Yeah, numbers lie; if sticks were in greater supply and if they were actually marketed the way manufacturers market their models with their wiz-bang CVTs and Dual-Clutch automatics, they'd sell two, maybe three times the number of cars with sticks than they currently do.
"Also, knowing how to drive a MT and actually wanting to drive one for a daily driver are too different things. I grew up on MTs but long commutes and a lot of stop and go traffic quickly pushed me into auto trans."
Sorry, gotta say it; sounds like a cop-out to me. Over my driving lifetime I've lived and commuted in San Diego, Los Angeles, San Jose, Atlanta, Detroit, Chicago, New York, and now Boston. I have well over a million miles under my belt and every time I'm saddled with a car with an automatic (typically a rental when I'm on the road), I hate it so much that as much as I love to travel, I cannot wait to get back home and drive a car with a real transmission.
#125 of 1324 Re: Nothing's changed [shipo]
Feb 28, 2011 (9:52 pm)
Ohhh, is that attitude? I said I didn't; what makes you think I've gotten my hands on them in the last few hours?
Yeah, I guess it is a little attitude. So what. Just think it's funny when people try to extrapolate a few opinions in their neighboorhood or circle of friends to represent the US population as a whole. I could take a poll in my neighboorhood and probably come up with just the opposite of the response that you say you got. What does it prove? That we live in different neighborhoods? Hardly scientific or statistically relevant.
Sales numbers are sales numbers and I just find it hard to believe that all the market research people in all the auto companies have missed this great groundswell of people wanting sticks.
MTs can be fun and there are solid advantages to them.

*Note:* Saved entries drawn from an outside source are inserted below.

Computed values

WC predicts that Al2 Ba1 O6 Sn1 (R32) (at 7.5 GPa) (remark: doubtful: the gap is so narrow that the bands may be inverted) has a reciprocal of the direction-averaged inverse hole effective mass of 0.936 m_0.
Computed values

monoclinic ThPO3F3 [No. 7] was studied in HSE06, where its calculated VBM–CBM gap equals 7.12 eV.
Within PBE, tetragonal LaCuO [No. 139] is found to have a calculated VBM–CBM gap of 0.00 eV.
trigonal Th2PaO6 [No. 164] was studied in HSE06, where its calculated VBM–CBM gap equals 1.41 eV.
Li2ZrS3 [C2/m] was studied in HSE06, where its calculated VBM–CBM gap equals 2.06 eV.
Within PBE, tetragonal RbLiZnS2 [No. 119] is found to have a calculated VBM–CBM gap of 2.44 eV.
Within PBE, diamond-like BC5 [No. 156] is found to have a calculated VBM–CBM gap of 0.00 eV.
LuHfTaO6 [P-1] was studied in HSE06, where its calculated VBM–CBM gap equals 5.74 eV.
Hg3O [P42/ncm] was studied in r2SCAN+rVV10, where its calculated VBM–CBM gap equals 0.35 eV.
rhombohedral CdHfO3 [No. 161] was studied in HSE06, where its calculated VBM–CBM gap equals 4.07 eV.
SrSO4·2H2O [C2/c] was studied in G0W0 with spin-orbit coupling, where its calculated VBM–CBM gap equals 9.43 eV.
ErAgF4 [P4/mmm] was studied in r²SCAN (remark: 4f levels left out), where its calculated VBM–CBM gap equals 3.11 eV.
Within DD-r2SCANH with spin-orbit coupling, rhombohedral Yb2LuNbO6 [No. 146] is found to have a calculated VBM–CBM gap of 0.70 eV.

Simulation summary

orthorhombic MgSiN2 in Pna21, (100) surface, 5.3 Å film
functional: PBEsol+D3
remark: doubtful: it includes the strain energy of another functional's geometry
surface energy: 2.3 J/m²

(11-20) InGaSb₂ surface in P3m1, #156, d_slab = 8.9 Å
functional: SevenNet-l3i5 (machine-learned potential)
surface energy: 0.3 J/m²

(0001) 4H hexagonal Ag surface, d_slab = 12.1 Å
functional: GGA-PBEsol
surface energy: 1.0 J/m²
lab value: Ag (Fm-3m): mean surface energy 1.14 J/m²

(001) marcasite LiO₂ surface in Pnnm, #58, d_slab = 6.6 Å
functional: GGA-PBEsol
remark: doubtful: it includes the strain energy of another functional's geometry
surface energy: 0.4 J/m²

CsK3Cl4 in R-3m, (11-20) surface, 4.6 Å film
functional: WC
remark: doubtful: it includes the strain energy of another functional's geometry
surface energy: 0.2 J/m²

InGaPAs in P3m1, (11-20) surface, 6.1 Å film
functional: GGA-PBE
remark: doubtful: it includes the strain energy of another functional's geometry
surface energy: 0.5 J/m²

(100) NiCuAl₂ surface in Imm2, #44, d_slab = 8.2 Å
functional: GGA-PBE
remark: doubtful: it includes the strain energy of another functional's geometry
surface energy: 1.4 J/m²

(110) KInS₂ surface in I-42d, #122, d_slab = 7.6 Å
functional: PET-OMAD-S (machine-learned potential)
surface energy: 0.4 J/m²

Na2CuInP2 in P-4m2, (001) surface, 14.2 Å film
functional: PET-OMat-S (machine-learned potential)
surface energy: 0.2 J/m²

hcp Rh in P63/mmc, (10-11) surface, 10.3 Å film
functional: PET-OMat-S (machine-learned potential)
surface energy: 2.1 J/m²

(110) Li₂SiO₃ surface in Cmc2₁, #36, d_slab = 9.2 Å
functional: r²SCAN
surface energy: 1.7 J/m²

Cd5Se2Te3 in Cm, (010) surface, 9.1 Å film
functional: PET-OMAD-S+D3(BJ) (machine-learned potential)
surface energy: 0.5 J/m²

(11-20) TaNbN surface in P3m1, #156, d_slab = 6.2 Å
functional: PW91
remark: doubtful: it includes the strain energy of another functional's geometry
surface energy: 2.8 J/m²

(11-20) GaN surface in R-3m, #166, d_slab = 4.7 Å
functional: PBE+D3(BJ)
remark: doubtful: it includes the strain energy of another functional's geometry
surface energy: 1.7 J/m²

(001) Co₂Cu₃ surface in Immm, #71, d_slab = 18.4 Å
functional: PET-OMat-S (machine-learned potential)
surface energy: 1.8 J/m²

(010) AuCu₃Sn₄ surface in C2/m, #12, d_slab = 6.3 Å
functional: PET-OMat-S (machine-learned potential)
surface energy: 0.7 J/m²

(11-20) Pb₃S₂Se surface in P-3m1, #164, d_slab = 6.3 Å
functional: PET-MAD-S 1.6 (machine-learned potential)
surface energy: 0.6 J/m²

(0001) NaMo₃S₃ surface in P6₃/m, #176, d_slab = 4.4 Å
functional: LDA
remark: doubtful: it includes the strain energy of another functional's geometry
surface energy: 1.3 J/m²

(11-20) HfMoN₂ surface in P-6m2, #187, d_slab = 7.3 Å
functional: PET-OMat-S (machine-learned potential)
surface energy: 1.8 J/m²

(100) Cd₂ZnS₂Se surface in Imm2, #44, d_slab = 8.1 Å
functional: MACE-MPA-0 (machine-learned potential)
surface energy: 0.3 J/m²

(0001) Al₂Cu surface in P-3m1, #164, d_slab = 18.7 Å
functional: LDA
remark: doubtful: it includes the strain energy of another functional's geometry
surface energy: 1.4 J/m²

(001) PbCl2-type BaI₂ surface, d_slab = 5.3 Å
functional: GGA-PBEsol
surface energy: 0.1 J/m²

(100) MnP-type NiSi surface in Pnma, #62, d_slab = 10.2 Å
functional: GGA-PBEsol
surface energy: 2.4 J/m²

(110) Ni₃Cu₂Al₅ surface in P4/mmm, #123, d_slab = 6.2 Å
functional: WC
remark: doubtful: it includes the strain energy of another functional's geometry
surface energy: 1.8 J/m²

Calculated properties

* monoclinic Lu3Cu2AgO6 (C2/m): HSE06+BSE (remark: doubtful) lowest direct exciton binding energy 0.546 eV, refractive index n at 589 nm with electron-hole interaction 2.325
* W2IrRh (I4/mmm): DFT (PBEsol) ⟨ρλ⟩ (orientational average) 7.943 10⁻¹⁶ Ω m², basal-plane ρλ 7.460 10⁻¹⁶ Ω m², c-axis resistivity scaling figure of merit (ρ_0λ) 9.124 10⁻¹⁶ Ω m², Poisson's ratio (Hill) 0.266, longitudinal acoustic velocity (polycrystalline average) 5.632 km/s, shear sound speed (polycrystalline) 3.180 km/s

Within PBE+D3(BJ), ZnSnO₃ (R32, No. 155) is found to have a lowest optical phonon at the zone centre (negative if imaginary) of 90.52 cm⁻¹.
Within PET-OMat-S (machine-learned potential), hexagonal MoP ((0001) plane strained biaxially by +1.2%) is found to have a lowest optical phonon at the zone centre (negative if imaginary) of 358.7 cm⁻¹.
Within GGA-PBE, ZnTe ((110) plane strained biaxially by -2%) is found to have a lowest optical phonon at the zone centre (negative if imaginary) of 172.4 cm⁻¹.
Within GGA-PBEsol, VCoSi (F-43m, No. 216) ([001] axis strained uniaxially by +3%) is found to have a lowest optical phonon at the zone centre (negative if imaginary) of 281.9 cm⁻¹.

But most people don't drive for fun. Sorry, if you feel people that drive automatics are "copping out". Copping out from what exactly? The joy of rowing the gears and pushing in the clutch while you creep along at 0-25 mph for an hour and a half in rush hour traffic. If all people had to do was drive the curvies with no particular place to go, yeah, maybe they would want MTs in greater numbers. But that is sadly, not reality.